Special Olympics make for a special day in Oroville
Special Olympics make for a special day in Oroville
Robin Epley / Chico Enterprise-Record
Wednesday, May 08, 2019

OROVILLE — Big leaps, big runs and big smiles were the order of the day Friday at the 19th annual Special Olympics School Site Track Meet at Harrison Stadium in Oroville.

More than 650 young athletes with special needs gathered at the stadium — along with their teachers, family and friends — to participate in traditional track and field events like metered dashes, hurdles, javelin and long jumps — alongside fun, low-stress group games like parachute tosses, and water and ball games.

“It’s about physical education,” said Debbie Roth, a lecturer at Chico State in the Kinesiology Department, and also the driving force behind bringing the Special Olympics to Butte County schools nearly 20 years ago.

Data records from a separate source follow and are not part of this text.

First-principles data

Within HSE12, the (11-20) surface of Ni2Au3CuSn6 in No. 162 (d_slab = 3.6 Å) (remark: doubtful: it includes the strain energy of another functional's geometry) is found to have a surface energy of 0.76 J/m2.
The (100) surface of In2GaPSb2 in I-4m2 (6.6 Å film) was studied in DFT-HSE06 (remark: doubtful: it includes the strain energy of another functional's geometry), where its surface energy equals 0.54 J/m2.
Within rev-vdW-DF2, the (100) surface of InGaPSb in No. 25 (d_slab = 18.9 Å) (remark: doubtful: it includes the strain energy of another functional's geometry) is found to have a surface energy of 0.41 J/m2.
When CeO2 (Fm-3m) is measured, the mean surface energy is 0.86 J/m² (surface enthalpy, hydrated surface, averaged over facets, calorimetry on nanoparticles). Within r2SCAN+SOC, the (111) surface of ceria (CeO2) in Fm-3m (12.5 Å film) is found to have a surface energy of 0.86 J/m2.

tetragonal tungsten disilicide [I4/mmm, No. 139], (001) slab, film thickness 11.7 Å
functional: optB88-vdW
vacuum work function: 4.70 eV
measured: WSi2 (I4/mmm): work function = 4.62 eV

hcp gold [P63/mmc, No. 194], (0001) slab, film thickness 12.2 Å
functional: r2SCAN meta-GGA
vacuum work function: 5.30 eV
measured: Au (Fm-3m): work function = 5.3 eV

Ni (nickel), (111)-cut slab, approximately 14 Å thick, with Pd on the outermost Ni sites
functional: DFT-LDA
vacuum work function: 5.59 eV

MoN (molybdenum mononitride) [P63/mmc, No. 194], (10-10) slab, film thickness 7.4 Å
functional: DFT (PBEsol)
vacuum work function: 4.81 eV
measured: MoN (phase not stated): work function = 5.33 eV (capacitor top electrode material)

TiNbInC [P-6m2], (11-20) surface, 7.9 Å film
functional: r2SCAN meta-GGA
vacuum work function: 3.60 eV

TiPdSi2 [P21/m, No. 11], (010) slab, film thickness 7.0 Å
functional: DFT (PBEsol)
vacuum work function: 4.55 eV

PtNiGeSi [Pmn21, No. 31], (100) slab, film thickness 10.7 Å
functional: DFT (PBEsol)
vacuum work function: 4.84 eV

GePbCSn [P3m1], (11-20) surface, 6.1 Å film
functional: DFT-LDA
vacuum work function: 4.25 eV

ThCd3 [P63/mmc, No. 194], (0001) slab, film thickness 4.9 Å
functional: r2SCAN+SOC
vacuum work function: 3.92 eV

CuSn4, (110)-cut slab, with a thickness of about 8 Å
functional: DFT (PBEsol)
vacuum work function: 4.11 eV

B33 ZrNi, (001) slab, film thickness 10.2 Å
functional: revPBE
vacuum work function: 3.12 eV

WMo [Cmmm, No. 65], (100) slab, film thickness 9.4 Å
functional: WC
vacuum work function: 4.10 eV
Simulation summary

ωB97M-V//r2SCAN+rVV10 predicts that the reaction GeH4(g) + H* → GeH3* + H2(g) (exchange with a surface group; the molecule's Ge atom gives one of its own H atoms to the leaving group, and takes the surface's) at a surface Si atom on Si(001)-(2×1):H (2.36 nm² surface cell) (remark: not checked against measurements) has an adsorption energy of the reactant before it reacts (negative values mean binding) of -0.27 eV, a reaction energy with both reactants and products at infinite separation of -0.25 eV, a ΔE_rxn from the separated reactants to the adsorbed products, prior to desorption of -0.29 eV and an energy required to desorb the gaseous product of 0.04 eV.
RPBE//r2SCAN+rVV10 gives the reaction O-HfCl3* + glycol → O-HfCl2(OCH2CH2OH)* + HCl (co-reactant's ligand exchange; following O-H* + HfCl4 → O-HfCl3* + HCl; the grafted Hf is bonded to one O and one OH of the surface) on hydroxylated α-cristobalite SiO2(101) with 4.9 single silanols per nm² (1.63 nm² surface cell) (remark: not checked against measurements) an adsorption energy of the reactant before it reacts (negative values mean binding) of -0.54 eV, a reaction energy with both reactants and products at infinite separation of 0.04 eV, a reaction energy ΔE, separated reactants → separated products, at the most favorable site found of -0.19 eV, a ΔE_rxn from the separated reactants to the adsorbed products, prior to desorption of -0.07 eV and an energy required to desorb the gaseous product of 0.12 eV.
ωB97M-V//r2SCAN+rVV10 gives the etch step SOCl2(g) → Cl (on 1 Hf) + SOCl (on 1 Hf and 1 O) (SOCl2 breaking its S-Cl bond) on a-HfO2 surface, no adsorbates (1.19 nm² surface cell) (remark: not checked against measurements; one patch of a glass that a learned potential made) a ΔE_ads before reaction (negative if bound) of -1.44 eV and a reaction energy from the separated reactants to the product of -3.16 eV.
rev-vdW-DF2//r2SCAN+rVV10 predicts that the reaction O-AlEt2* + H2O → O-AlEt(OH)* + C2H6 (co-reactant's ligand exchange; following O-H* + AlEt3 → O-AlEt2* + C2H6; the grafted Al is bonded to one O and one OH of the surface) on hydroxylated α-Al2O3(0001) with 15.3 bridging OH/nm² (1.37 nm² surface cell) (remark: not checked against measurements) has an adsorption energy of the reactant before it reacts (negative values mean binding) of -0.66 eV, a reaction energy with both reactants and products at infinite separation of -1.73 eV, a ΔE_rxn from the separated reactants to the adsorbed products, prior to desorption of -1.98 eV and an energy required to desorb the gaseous product of 0.25 eV.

Simulation summary

crystal & symmetry & system & theory & result & experimental value \\
\hline
HgIn2S4 & R3m & - & r2SCAN+rVV10 & density 5.40 g/cm³; energy above competing phases 117 meV/atom; cohesive energy 3.16 eV/atom; states at Fermi level 0.05 per eV per atom & HgIn2S4 (spinel, Fd-3m): density 5.815 g/cm³ (calculated from lattice parameter, X-ray density) \\
CaSn2N2 & P-3m1 & - & optB86b-vdW & net moment 0.00 μB per atom & - \\
RbTl3Br4 & Pm-3m & - & Pollmann-Büttner model on r2SCAN+rVV10, with the ions' screening & binding energy of the direct exciton with the ions' screening 0.0669 eV; radius of the direct exciton with the ions' screening 13.0 Å & - \\
Cs2Ni3S4 & Fmmm & temperature: 600, bands: hse06, carriers: electrons, doping: 21 & perturbation theory (r2SCAN) & electronic permittivity, as AMSET was given it 6.1 & - \\
WSeS & P-3m1 & - & r2SCAN+rVV10 & energy of formation -0.75 eV per atom & - \\
AcBiI & Cmcm & wavelength: 633, thickness: 10 & r2SCAN, for the best-conducting or the mean polarisation & energy of the lowest plasmon for the best-conducting or the mean polarisation 11.28 eV; photon energy at which transitions between bands give an ε2 of 1 for the best-conducting or the mean polarisation 0.44 eV & - \\
K2CdGe2F12 & P-4 & gap: G0W0, wavelength: 193, thickness: 500 & r2SCAN with independent particles and G0W0's gap & spread of the onset of absorption between polarisations 0.20 eV; absorption coefficient at 193 nm 0.00 per μm; electronic permittivity by independent particles 1.84; Abbe number 146.0 & - \\
Ge2O3S & C2 & - & DFT-r2SCAN & volume 17.9 Å³ per atom & - \\
Li2ScBi & Fm-3m & - & DFT-PBEsol & energy of formation -0.23 eV per atom & - \\
Ti2MnBe & Fm-3m & - & DFT-r2SCAN & phonon-limited resistivity at 300 K along the best direction in r2SCAN 27.56 μΩ cm & - \\
Sm2VPO8 & P2_1 & temperature: 300 & Boltzmann equation in PET-OMat, on a structure that the potential relaxed and DFT didn't & share of the lattice thermal conductivity that is tunnelling between modes at 300 K by the Boltzmann equation in a learned potential 24 %; share of the heat-carrying phonons' scattering that is by four-phonon collisions at 300 K by the Boltzmann equation in a learned potential 7 %; free path beyond which half of the heat is carried at 300 K by the Boltzmann equation in a learned potential 9.7 nm; lattice thermal conductivity along a at 300 K by the Boltzmann equation in a learned potential 1.44 W/(m K); lattice thermal conductivity along b at 300 K by the Boltzmann equation in a learned potential 1.87 W/(m K); lattice thermal conductivity along c at 300 K by the Boltzmann equation in a learned potential 1.55 W/(m K) & - \\
Li2VO2N & C2/m & - & DFT-HSE06 & calculated least direct gap 3.24 eV & - \\
Mg2PaN3 & C2/m & - & DFT-HSE06 & calculated least direct gap 3.30 eV & - \\
LiBi2 & Fm-3m & - & DFT-PBEsol & resistivity at 300 K 14.8 μΩ cm & - \\
YSc6Os3 & P4/mmm & - & DFT-r2SCAN & net moment 0.00 μB per atom & - \\
Cd2B5O9I·H2O & P1 & - & DFT-r2SCAN & net moment 0.00 μB per atom & - \\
Simulation summary

LaMgGaGe2 (P3m1) / r²SCAN / α_s (opaque sample): 49 % / visible light transmittance of a 10 nm film: 22 % / spectral extent of optical hyperbolicity: 0.00 eV / average imaginary part of the interband relative permittivity (800–2500 nm): 19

She said 2019 was the largest year the program has ever had, with more than 71 classrooms from 51 different schools in two counties (Butte and Nevada).

Roth said that by engaging children in physical activity through such programs at a young age, they’ll be a part of the Special Olympics family for life.

“The idea is, this is a lifelong activity,” she said. “Then of course the friendships and being in a place where there’s so many people just like you — you feel like you belong.”

Cami Anderson, one of the coordinators of this year’s event, said because the athletes have special needs, they work hard to ensure the games are all-inclusive. Sometimes that means lowering hurdles, modifying finish lines or running heats that are only for walkers or wheelchairs.

“Everything is accommodated for all different abilities,” Anderson said.

Sara Mojica, an aide in a classroom at Chico High School said it’s important just to let the kids have fun, “to let loose, let go.”

“It gives them lots of positive reinforcement too,” she said.

Alan Romo, 11, from Emma Wilson Elementary was certainly feeling the love — he and his twin brother Nain Solorio came second and first, respectively, in the 25 meter dash. Their aunt, Ana Romo said she was happy for the kids to have a day where they can feel a sense of community and belonging, and to know they’re not alone.

“These kids are great and smart,’ she said. “Not because they look different, should they be treated different.”